I'm in the process of designing an apartment/student housing/temporary disaster relief building made out of 40' long shipping containers that almost literally snap together for rapid, low cost construction and can be shipped anywhere. However, because they're so thin (7' 8" metal to metal inside), my walls have to be as thin as possible to preserve space. However, since I'm not altering the long sides of the container, they don't have to be structural.
Because of this I'm thinking that I can take some 2 1/2" angle iron and weld it to the top and bottom of the container to create a kind of channel between the angle iron and the inner wall of the container. Then 1" EPS insulation glued between two 5/8" plywood sheets would be slid into the channel and bolted/screwed (unsure which yet) to the angle iron with either wide flat washers or a steel strip along the back side to distribute the load (if bolting). The sheets would be stood on end so that each sheet creates a 4' wide section of 8' tall wall. Essentially making thin, non-load bearing (except cabinets, shelves,etc) SIPs. This is to keep the number of holes in the metal container walls to a minimum.
I'm designing these apartments to have three 24Wx20H wall cabinets on one wall and a 24Wx30H cabinet with a 30Wx15H and under-mounted microwave on the other. All wall cabinets are 15 deep. I'm also assuming these cabinets would be the greatest wall load in the apartment, in particular the 24x30 cabinet. Other things attached to the wall will be miscellaneous shelves, a full size Murphy bed, and possibly a Murphy-ish bunk bed. I'm trying to keep everything as floor mounted/supported as possible to avoid wall strength issues, but the kitchen just needs wall cabinets to be worth anything since it's so small.

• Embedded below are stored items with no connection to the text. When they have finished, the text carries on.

First-principles data

We ran r²SCAN+U on Fe3 Na7 O10 (C2, no. 5) and found that its ΔE$_f$ is -1.59 eV per atom.
When Bi1 Rh1 Th1 (F-43m, no. 216) is calculated with DFT-PBE, the ΔE$_f$ is -0.85 eV per atom.
We ran r²SCAN+U on MnPa2O6 (P-3m1) and found that its ΔE$_f$ is -3.51 eV per atom.
When NaHgCl3 (I-4m2) is calculated with r²SCAN+rVV10, the ΔE$_f$ is -1.27 eV per atom.
We ran DFT-PBE on Nb3PdH3 (P4/mmm) and found that its ΔE$_f$ is -0.23 eV per atom.
When Cl4 Cr1 Na2 (P2$_1$/c, no. 14) is calculated with r²SCAN+rVV10, the ΔE$_f$ is -1.84 eV per atom.
When Co2 Pd1 Se12 Ta4 (C2/m, no. 12) is calculated with r²SCAN+rVV10, the ΔE$_f$ is -0.77 eV per atom.
We ran DFT (r2SCAN) on In1 Ir3 S6 (P2, no. 3) and found that its ΔE$_f$ is -0.49 eV per atom.
When Cr1 Cs1 F4 (C2/c, no. 15) is calculated with r²SCAN+U+rVV10, the ΔE$_f$ is -3.08 eV per atom.
When Sr3Fe2O5 (Immm) is calculated with HSE06+D3, the ΔE$_f$ is -2.46 eV per atom.
We ran r²SCAN+rVV10 on I5 K3 (P4/mmm, no. 123) and found that its ΔE$_f$ is -1.22 eV per atom.
When As1 P1 S4 (Cc, no. 9) is calculated with DFT (r2SCAN), the ΔE$_f$ is -0.20 eV per atom.
When Ca3 Mo2 O12 Ta2 (Pm, no. 6) is calculated with r²SCAN+U, the ΔE$_f$ is -2.97 eV per atom.
We ran r²SCAN+U on AlVMo2O6 (R32) and found that its ΔE$_f$ is -2.42 eV per atom.
When Ge1 Mn1 (P2$_1$3, no. 198) is calculated with DFT (r2SCAN), the ΔE$_f$ is -0.07 eV per atom.
When Cs2 F6 Zr1 (P6$_3$mc, no. 186) is calculated with DFT (r2SCAN), the ΔE$_f$ is -3.68 eV per atom.
We ran DFT (r2SCAN) on Yb2ScSi2 (P4/mbm) and found that its ΔE$_f$ is -0.69 eV per atom.
When Ca4 Fe2 O7 (C2/m, no. 12) is calculated with r²SCAN+U, the ΔE$_f$ is -2.65 eV per atom.
We ran r²SCAN+rVV10 on Cd1 Hg2 O3 (Cmcm, no. 63) and found that its ΔE$_f$ is -0.73 eV per atom.
When TlNiCoSe2 (I-4m2) is calculated with r²SCAN+rVV10, the ΔE$_f$ is -0.28 eV per atom.
We ran DFT (r2SCAN) on Lu1 O6 Pb2 Ta1 (C2/c, no. 15) and found that its ΔE$_f$ is -2.59 eV per atom.
When ScNbB3 (Cmcm) is calculated with DFT (r2SCAN), the ΔE$_f$ is -0.87 eV per atom.
We ran r²SCAN+rVV10 on Eu2SBr2 (P-3m1) and found that its ΔE$_f$ is -2.34 eV per atom.
When As2 Mn2 O1 Sr2 (Pccm, no. 49) is calculated with DFT (r2SCAN), the ΔE$_f$ is -1.45 eV per atom.
We ran r²SCAN+D4 on Po2 Sb2 Te1 (R-3m, no. 166) and found that its ΔE$_f$ is -0.08 eV per atom.
We ran DFT (r2SCAN) on Be3P2 (P42/nmc) and found that its ΔE$_f$ is -0.33 eV per atom.
We ran DFT (r2SCAN) on KRa2IO6 (C2/m) and found that its ΔE$_f$ is -1.90 eV per atom.
When Be3 Mg1 Ta2 (P6$_3$/mmc, no. 194) is calculated with DFT (r2SCAN), the ΔE$_f$ is 0.04 eV per atom.
We ran r²SCAN+rVV10 on DyB3O6 (C2) and found that its ΔE$_f$ is -2.97 eV per atom.
We ran PBE0 on Bi1 Cs1 F6 (R-3, no. 148) and found that its ΔE$_f$ is -2.29 eV per atom.
When Be1 C2 N4 Sr1 (I4/mcm, no. 140) is calculated with DFT (r2SCAN), the ΔE$_f$ is -0.76 eV per atom.
We ran r²SCAN+rVV10 on Nb2AsTe2 (R-3m) and found that its ΔE$_f$ is -0.53 eV per atom.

My biggest concerns right now are:
1. Will this design pass code? Or would I need to provide the math to show them this will work and go through the hassle of convincing them? As a mechanical engineer, I can do the math. Convincing them is another story. I'm not a lawyer.

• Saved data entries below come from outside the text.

DFT results

formula & symmetry & system & theory & result \\
\hline
Se2S & C2 & - & TASK & calculated Eg,dir^TASK − Eg,fund^TASK 0.22 eV \\
Pt₃B₂ & R-3c & spin-orbit: if heavy & Eliashberg theory (on r²SCAN's linear response, with PBEsol's spin-orbit correction) & isotropic Migdal–Eliashberg critical temperature 0.0 K; anisotropic Migdal–Eliashberg critical temperature Tc (r²SCAN, SOC-corrected where applicable) 0.0 K; EPC constant λ 0.23; logarithmic average phonon frequency ω_log in r2SCAN, including any spin-orbit correction 15.2 meV; γ (r2SCAN, with SOC correction if any) 1.92 mJ/(mol K²); λ × mean-squared phonon energy from r2SCAN (SOC correction included, if any) 193 meV² \\
Be₂AlF₇ & P312 & - & DFT-r2SCAN & net spin moment 0.00 μ_B/atom \\
Na₄Bi₃ & I4/mmm & - & vdW-DF3-opt2 & net spin moment 0.00 μ_B/atom \\
Li₃Zr₃TiNi₄In₃Pb & Cm & temperature: 300, bands: hse06, carriers: holes, doping: 19 & r²SCAN's bands fitted to HSE06's (with spin-orbit coupling) & band gap used in the calculation (HSE06 with spin-orbit coupling) 0.65 eV \\
ZnAl₂SiAs₄ & I-42m & temperature: 300 & Boltzmann equation in PET-MAD, on a structure that the potential relaxed and DFT didn't & orientationally averaged κph at T = 300 K from the BTE with MLIP force constants 32.54 W/m·K; κph at 300 K along the most thermally conductive direction, from the BTE using a machine learning potential (MLP) 33.01 W/m·K; lowest directional lattice thermal conductivity at 300 K from the Boltzmann transport equation with a machine-learning interatomic potential 31.62 W/m·K; max/min LTC anisotropy at 300 K (MLIP-BTE) 1.04; average lattice thermal conductivity without isotope scattering at 300 K from the Boltzmann transport equation with a machine-learned interatomic potential 33.84 W/m·K; MLIP-BTE average phonon linewidth normalized by frequency at 300 K 0.40 % \\
Bi₃CdGe₃As₅O₂₄ & P3 & temperature: 300 & DFT-HSE06 & c-axis κl at T = 300 K obtained by solving the BTE at the HSE06 level 2.58 W/m·K \\
Sc₅N₄F & I4/m & - & DFT-r2SCAN & difference in %R between polarizations (λ = 555 nm) 7 points \\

2. Will these walls support wall mounted kitchen cabinets? I'm assuming so since two 5/8 sheets with an EPS "webbing" would act like a sort of I beam (like a normal SIP) and would therefore have plenty of strength to hold the cabinets or anything else. I'm unsure if this is 100% true though, because I can't seem to find any calculations for SIPs online and don't want to assume these act like an I beam and then have them fail. Everything I've been finding says they are engineered with an FEA model, which I'm not going to shell out for just for a rough design and eventual prototype to show investors.
Hopefully this is making sense. If not please ask for clarification. I can draw up a cut-away view of the wall if needed. Thank you in advance for any tips/advice/info!